Try it: Extract from the entries below, exactly as given, only the lines from the line containing "remark: doubtful: it" to the line containing "Nb6AlBi & Pm-3", both lines included.

Given records:
=====

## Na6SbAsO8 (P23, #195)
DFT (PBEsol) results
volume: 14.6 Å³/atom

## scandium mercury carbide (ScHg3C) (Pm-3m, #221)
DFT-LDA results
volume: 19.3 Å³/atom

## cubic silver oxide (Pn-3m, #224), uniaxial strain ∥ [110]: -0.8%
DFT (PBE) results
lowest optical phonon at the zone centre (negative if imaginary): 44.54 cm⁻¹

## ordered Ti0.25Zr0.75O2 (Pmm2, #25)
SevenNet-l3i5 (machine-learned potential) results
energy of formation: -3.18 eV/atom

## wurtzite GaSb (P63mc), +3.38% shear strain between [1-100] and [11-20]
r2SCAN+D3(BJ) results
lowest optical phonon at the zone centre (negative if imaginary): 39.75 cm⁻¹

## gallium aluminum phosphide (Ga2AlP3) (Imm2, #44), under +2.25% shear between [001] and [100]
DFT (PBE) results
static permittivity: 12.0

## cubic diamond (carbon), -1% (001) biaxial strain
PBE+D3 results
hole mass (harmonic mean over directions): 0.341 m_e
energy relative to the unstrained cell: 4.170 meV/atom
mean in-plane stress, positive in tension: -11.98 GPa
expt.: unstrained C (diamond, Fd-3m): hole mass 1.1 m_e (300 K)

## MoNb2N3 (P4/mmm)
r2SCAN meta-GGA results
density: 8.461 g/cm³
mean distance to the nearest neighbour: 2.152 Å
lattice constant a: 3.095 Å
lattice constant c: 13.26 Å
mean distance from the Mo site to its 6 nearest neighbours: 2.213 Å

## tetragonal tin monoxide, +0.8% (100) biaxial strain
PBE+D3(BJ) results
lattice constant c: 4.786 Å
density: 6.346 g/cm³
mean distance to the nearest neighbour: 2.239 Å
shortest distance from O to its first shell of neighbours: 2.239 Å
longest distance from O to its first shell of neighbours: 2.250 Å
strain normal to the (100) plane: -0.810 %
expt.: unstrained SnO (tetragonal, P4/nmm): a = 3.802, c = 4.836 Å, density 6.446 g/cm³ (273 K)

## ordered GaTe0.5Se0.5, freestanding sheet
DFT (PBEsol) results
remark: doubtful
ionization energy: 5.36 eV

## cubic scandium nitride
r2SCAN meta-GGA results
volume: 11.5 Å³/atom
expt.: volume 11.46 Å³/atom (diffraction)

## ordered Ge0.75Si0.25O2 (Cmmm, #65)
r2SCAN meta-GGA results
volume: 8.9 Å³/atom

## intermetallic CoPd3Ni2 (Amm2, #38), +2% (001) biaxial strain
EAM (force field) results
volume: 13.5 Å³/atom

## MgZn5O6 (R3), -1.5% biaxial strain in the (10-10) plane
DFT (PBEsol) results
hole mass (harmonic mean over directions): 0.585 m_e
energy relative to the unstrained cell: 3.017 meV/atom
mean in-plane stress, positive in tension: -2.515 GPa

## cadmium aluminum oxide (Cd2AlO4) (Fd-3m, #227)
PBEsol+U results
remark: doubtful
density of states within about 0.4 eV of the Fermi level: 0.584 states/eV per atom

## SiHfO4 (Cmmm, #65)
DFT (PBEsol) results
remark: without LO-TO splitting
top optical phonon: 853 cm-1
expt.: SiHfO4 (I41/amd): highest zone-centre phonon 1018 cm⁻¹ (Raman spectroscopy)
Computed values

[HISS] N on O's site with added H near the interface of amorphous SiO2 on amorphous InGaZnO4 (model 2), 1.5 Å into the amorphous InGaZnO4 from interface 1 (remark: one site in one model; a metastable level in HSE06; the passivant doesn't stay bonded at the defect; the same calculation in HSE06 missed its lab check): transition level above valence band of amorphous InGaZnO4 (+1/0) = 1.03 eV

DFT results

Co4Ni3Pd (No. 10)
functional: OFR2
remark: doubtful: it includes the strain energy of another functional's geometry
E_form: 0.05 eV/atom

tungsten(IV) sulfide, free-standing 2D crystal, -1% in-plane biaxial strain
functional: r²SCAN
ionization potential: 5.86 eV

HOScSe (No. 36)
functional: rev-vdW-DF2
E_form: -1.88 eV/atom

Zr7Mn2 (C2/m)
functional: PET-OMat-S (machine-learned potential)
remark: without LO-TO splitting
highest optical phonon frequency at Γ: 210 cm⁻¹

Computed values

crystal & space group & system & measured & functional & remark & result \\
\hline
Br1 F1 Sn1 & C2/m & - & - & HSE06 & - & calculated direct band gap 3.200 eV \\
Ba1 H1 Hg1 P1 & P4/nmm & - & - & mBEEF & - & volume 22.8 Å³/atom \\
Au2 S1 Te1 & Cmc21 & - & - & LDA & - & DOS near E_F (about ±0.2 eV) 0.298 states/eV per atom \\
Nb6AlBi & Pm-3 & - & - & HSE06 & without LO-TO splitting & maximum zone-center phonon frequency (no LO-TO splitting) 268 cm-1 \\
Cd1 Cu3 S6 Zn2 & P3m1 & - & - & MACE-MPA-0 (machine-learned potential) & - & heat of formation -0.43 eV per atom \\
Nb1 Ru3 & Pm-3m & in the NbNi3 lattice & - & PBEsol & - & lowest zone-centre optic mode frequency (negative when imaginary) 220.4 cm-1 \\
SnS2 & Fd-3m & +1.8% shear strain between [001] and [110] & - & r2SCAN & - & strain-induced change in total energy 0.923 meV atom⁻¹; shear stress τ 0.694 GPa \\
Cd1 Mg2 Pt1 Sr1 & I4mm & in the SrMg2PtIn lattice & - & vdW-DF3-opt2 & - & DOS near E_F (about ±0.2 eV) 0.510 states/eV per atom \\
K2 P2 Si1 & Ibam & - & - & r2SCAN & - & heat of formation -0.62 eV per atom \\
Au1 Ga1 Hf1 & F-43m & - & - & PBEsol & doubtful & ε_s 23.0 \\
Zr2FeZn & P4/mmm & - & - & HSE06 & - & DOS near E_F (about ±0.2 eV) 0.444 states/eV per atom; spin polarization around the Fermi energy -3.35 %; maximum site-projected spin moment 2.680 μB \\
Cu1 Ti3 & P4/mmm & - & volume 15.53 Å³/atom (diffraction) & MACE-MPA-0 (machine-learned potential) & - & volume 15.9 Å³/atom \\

=====

Exercise solution:
remark: doubtful: it includes the strain energy of another functional's geometry
E_form: 0.05 eV/atom

tungsten(IV) sulfide, free-standing 2D crystal, -1% in-plane biaxial strain
functional: r²SCAN
ionization potential: 5.86 eV

HOScSe (No. 36)
functional: rev-vdW-DF2
E_form: -1.88 eV/atom

Zr7Mn2 (C2/m)
functional: PET-OMat-S (machine-learned potential)
remark: without LO-TO splitting
highest optical phonon frequency at Γ: 210 cm⁻¹

Computed values

crystal & space group & system & measured & functional & remark & result \\
\hline
Br1 F1 Sn1 & C2/m & - & - & HSE06 & - & calculated direct band gap 3.200 eV \\
Ba1 H1 Hg1 P1 & P4/nmm & - & - & mBEEF & - & volume 22.8 Å³/atom \\
Au2 S1 Te1 & Cmc21 & - & - & LDA & - & DOS near E_F (about ±0.2 eV) 0.298 states/eV per atom \\
Nb6AlBi & Pm-3 & - & - & HSE06 & without LO-TO splitting & maximum zone-center phonon frequency (no LO-TO splitting) 268 cm-1 \\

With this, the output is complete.